Dr. Ben Carson, a conservative neurosurgeon who is considering a run for president, faced his first real media vetting Wednesday. It was a live on-air interview with Wolf Blitzer, and it lasted 28 minutes.

Blitzer said he's known Carson for "a long time," as they both attended Johns Hopkins University, and said he admires Carson's work. But that didn't stop Blitzer from pressing him on some of the un-P.C. comments Carson has made.

Asked if he would run for president, a day after a CNN poll found that Carson is in second place among the GOP field, Carson said he would decide by May 1.

"I'm not sure that anybody wants to put themselves into that kind of stressful situation," he said. "Whether I want to do it or not, I do feel an obligation to at least very seriously consider the possibility."

On comparing the U.S. to "Nazi Germany":

"Well, Nazi Germany experienced something horrible. The people in Nazi Germany largely did not believe in what Hitler was doing. But did they say anything? Of course not. They kept their mouths shut. And there are very important lessons to be learned there. The fact that our government is using instruments of government like the IRS to punish its opponents, this is not the kind of thing that, as far as I'm concerned, is a Democrat or a Republican issue. This is an American issue. This is something that threatens all of our liberty, all of our freedom. And you can go out on the street and just talk to people. And you will see that a lot of people do not feel free to express themselves. And, in fact, this is America, a place where people came to from other parts of the world to escape from governments that told them what they could say and what they couldn't say, where they could live—all these kinds of things. This is a country that is supposed to be for, of, and by the people. The government is supposed to conform to the will of the people, not the people to the will of the government. We have to change that, and change it very soon."

He continued:

"When I was a child and when you were a child, they used to say, 'Sticks and stones break my bones, words will never hurt me.' Whatever happened to that? We need to get to the point where we can look beyond the word and look for the meaning and understand that, in fact, our country is changing, that, in fact, there are people here who feel threatened. Yes, there are people who are intimidated by what's going on. This has never been the intention for America. And unless we're willing to face it, we're not going to conquer it."

Asked whether he would take back his original Nazi Germany comment from this March, he said, "Absolutely not."

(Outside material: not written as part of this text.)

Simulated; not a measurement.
{"material": "Pnma YF₃(010) on P-43m Cu₃VS₄(110)", "family": "junctions of semiconductors and insulators", "design": {"substrate": "Cu3VS4", "film": "YF3", "fit": 1}, "method": "One abrupt interface between two stoichiometric slabs in vacuum, at 0 K, with the film strained to the substrate. Indices are on the axes of each space group's standard setting. Each crystal was relaxed beforehand in r²SCAN+rVV10 in VASP. The learned potential PET-MAD ranked its faces and endings, and with D3 chose the arrangement, and but for magnetic metals and some other magnets set the film's thinning and inner displacements and each slab's far face, which DFT holds as they are. r²SCAN+rVV10 in our DFT code (PAW, 480 eV, dipole correction) relaxed up to 6 Å on each side of the interface, and the same atoms of each slab alone, for up to three pairs of endings. The values are those of the pair with the highest work of separation less the cost of its two cuts, which is the potential's less what the bare slabs gain in DFT. Band edges are those of the unstrained bulk crystals in HSE06, plus any spin–orbit shift from r²SCAN in VASP, lined up by the atoms' potentials in each slab's middle, and followed to the interface along any field there.", "check_against_measurements": {"summary": "The valence offsets were compared with published measurements on 103 pairs, whatever face was measured, and the conduction offsets on 40, many of them derived from measured gaps. They were 0.91 and 0.93 eV off (root mean square). Half of the valence offsets were within 0.38 eV, but 19 missed by over 1 eV, and the worst by 3.9 eV. Sorted afterwards, those with a face that is said to be made neutral by a partly filled plane, or with a warning of a field, did no better than predicting no change, and those with a gap of over 6 eV were about 1.2 eV off. The work and the dipole are unchecked. About a fifth of the library was added after this comparison: most of its magnets, ordered alloys and semimetals, every crystal of over 24 atoms, and those with Pr, Nd or a noble gas.", "properties": {"valence offset": {"bar": "missed, with a mean error in a change of 0.92 eV, against a bar of 0.35 and 1.76 for predicting no change", "least_change_taken_as_resolved": "0.95 eV"}, "conduction offset": {"bar": "missed, with a mean error in a change of 0.70 eV, against a bar of 0.35 and 1.42 for predicting no change", "least_change_taken_as_resolved": "0.95 eV"}}}, "warnings": ["Nothing tests how far the two crystals would react in time, or whether this interface could be grown. Other faces, endings or oxygen contents can give very different values."], "caution": "Some of these results are doubtful; see the notes after them.", "substrate": {"formula": "Cu3VS4", "space_group": "P-43m", "lattice_lengths_A": [5.342, 5.342, 5.342], "face": "(110)", "cells_in_the_ending": 1, "outer_planes_before_relaxing": "CuS, CuVS₂ at 1.9 Å (the cut goes through a plane of Cu₂S₂, and leaves it partly filled, with CuS)", "on_the_relaxed_bare_face": "each element's outermost atom lies at a depth of 0.0 Å for S, 0.3 Å for Cu and 1.8 Å for V", "hse06_gap_eV": 2.0, "r2scan_rvv10_gap_without_spin_orbit_coupling_eV": 1.19, "spin_orbit_coupling_included": true, "bare_ionisation_energy_eV": 5.3, "bare_electron_affinity_eV": 3.3}, "film": {"formula": "YF3", "space_group": "Pnma", "lattice_lengths_A": [6.37, 6.835, 4.34], "face": "(010)", "cells_in_the_ending": 1, "outer_planes_before_relaxing": "F₂, Y₂F₂ at 1.3 Å, F₂ at 2.6 Å", "on_the_relaxed_bare_face": "each element's outermost atom lies at a depth of 0.0 Å for F and 1.3 Å for Y", "note": "The lattice lengths are the unstrained crystal's, and the bare levels the strained film's.", "hse06_gap_eV": 10.31, "r2scan_rvv10_gap_without_spin_orbit_coupling_eV": 8.72, "spin_orbit_coupling_included": true, "bare_ionisation_energy_eV": 10.88, "bare_electron_affinity_eV": 0.57}, "fit": "3 cells of YF₃(010) on 2 of Cu₃VS₄(110), with [101] along [1-10], in 80.7 Å² and 240 atoms; the film is strained by +0.5% and −3.2% in the plane and +1.3% along its normal", "values": {"valence_offset_eV": -5.92, "conduction_offset_eV": 2.39, "work_of_separation_J_per_m2": 0.47, "shortest_distance_across_A": 2.01, "interface_dipole_eV": -0.33, "alignment": "straddling (type I), with the lower conduction edge in Cu₃VS₄ and the higher valence edge in Cu₃VS₄"}, "standard_errors": {}, "definitions": {"valence_offset_eV": "The film's valence edge less the substrate's.", "conduction_offset_eV": "The film's conduction edge less the substrate's.", "work_of_separation_J_per_m2": "The energy to part the interface into two relaxed slabs, with the film still strained.", "shortest_distance_across_A": "The shortest distance between an atom of the substrate and one of the film.", "interface_dipole_eV": "How far joining raises the film's levels against the substrate's, from where a common vacuum level puts them."}, "search": ["the learned potential PET-MAD, with D3's dispersion, relaxed 32 placings, and has a work of separation of 0.51 J/m² for this one", "Cu₃VS₄ ends, before relaxing and in one cell of its face, in CuS, CuVS₂ at 1.9 Å (the cut goes through a plane of Cu₂S₂, and leaves it partly filled, with CuS)", "YF₃ ends, before relaxing and in one cell of its face, in F₂, Y₂F₂ at 1.3 Å, F₂ at 2.6 Å"], "other_endings": [], "bonding": "shortest distance across 2.01 Å (F–Cu, the film's atom first); contacts within 1.17 times their covalent radii and 0.7 Å of both atoms' shortest: F–Cu 2.5 per nm² at 2.01–2.02 Å, Y–S 2.5 per nm² at 3.04–3.32 Å", "structure": {"cell_A": [[0.0, 7.555, 0.0], [-10.684, 0.0, 0.0], [0.0, 0.0, 57.6]], "symbols": "Cu S Cu V S S S Cu Cu S Cu V S S S Cu Cu S Cu V S S S Cu Cu S Cu V S S S Cu Cu S Cu V S S S Cu Cu S Cu V S S S Cu Cu S Cu V S S S Cu Cu S Cu V S S S Cu Cu S Cu V S S S Cu Cu S Cu V S S S Cu Cu S Cu V S S S Cu Cu S Cu V S S S Cu F F Y Y F F F F F F Y Y F F F F F F Y Y F F F F F F Y Y F F F F F F Y Y F F F F F F Y Y F F F F F F Y Y F F F F F F Y Y F F F F F F Y Y F F F F F F Y Y F F F F F F Y Y F F F F F F Y Y F F F F F F Y Y F F F F F F Y Y F F F F F F Y Y F F F F F F Y Y F F F F F F Y Y F F F F F F Y Y F F F F", "substrate_atoms": 96, "positions_from_the_learned_potential_A": [[-2.44, 1.99, 7.09], [-1.39, 0.12, 6.72], [-5.34, 0.02, 8.53], [-2.67, 7.54, 8.53], [-3.98, 1.86, 8.62], [-3.92, 5.79, 8.5], [-1.4, 7.52, 10.34], [-2.71, 5.66, 10.42], [-2.65, 1.87, 10.46], [-1.4, 3.78, 10.54], [-5.34, 3.78, 12.34], [-2.67, 3.78, 12.34], [-3.95, 5.58, 12.34], [-3.95, 1.98, 12.34], [-1.4, 3.78, 14.14], [-2.67, 1.89, 14.23], [-2.67, 5.67, 14.23], [-1.4, 0.0, 14.31], [-5.34, 0.0, 16.12], [-2.67, 0.0, 16.12], [-3.95, 1.8, 16.12], [-3.95, 5.75, 16.12], [-1.4, 0.0, 17.92],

On calling the Affordable Care Act "the worst thing that has happened in this nation since slavery":

"Slavery was a horrible thing and affected many people in horrible ways, some of those effects still present today. So, no, it is not the same as slavery. However, what needs to be understood here is that the way this country was set up, the people—we the people—were set up at the pinnacle of power in this nation. The government is supposed to conform to our will. By taking the most important thing you have—your health and your health care—and turning that over to the government, you fundamentally shift the power, a huge chunk of it, from the people to the government."

On immigration reform:

"First of all, we have to recognize that we do have laws and we must uphold these laws. And we also have a mechanism for taking care of immigration reform. It is well-stated in our Constitution and we should use those constitutional avenues to take care of this. There is nothing in our Constitution that warrants an executive order for something of this magnitude and something that affects so many Americans. This is a republic type of government. We have a representative government. It should be done according to the will of the people, not according to the will of someone who thinks that they know better than all the people."

What does he think of President Obama?

"I think that he is a man who some people say is stupid, is inexperienced, doesn't know what he's doing. I very much disagree with those people. I think he knows exactly what he's doing. And I think he has an agenda that is very different from that of many Americans, and he's doing a very good job of accomplishing it."

Overall, there were no EXCLU SCOOPS from the Carson interview, but it will certainly be interesting to watch Carson respond to these sorts of questions over and over again during the next several months. For now, Carson may be able to enjoy relatively great poll numbers, but his propensity to measure news events against the worst atrocities in world history will surely continue to haunt him in interviews.

According to Carson, though, he'd really prefer to stick to talking about policy, not ideology.

"Doctors actually have brains, too, and actually can think about things and opine on things, and have been trained to make decisions based on evidence, as opposed to ideology," he said Wednesday.

Just what his policy platform as a presidential candidate would be, however, is unclear.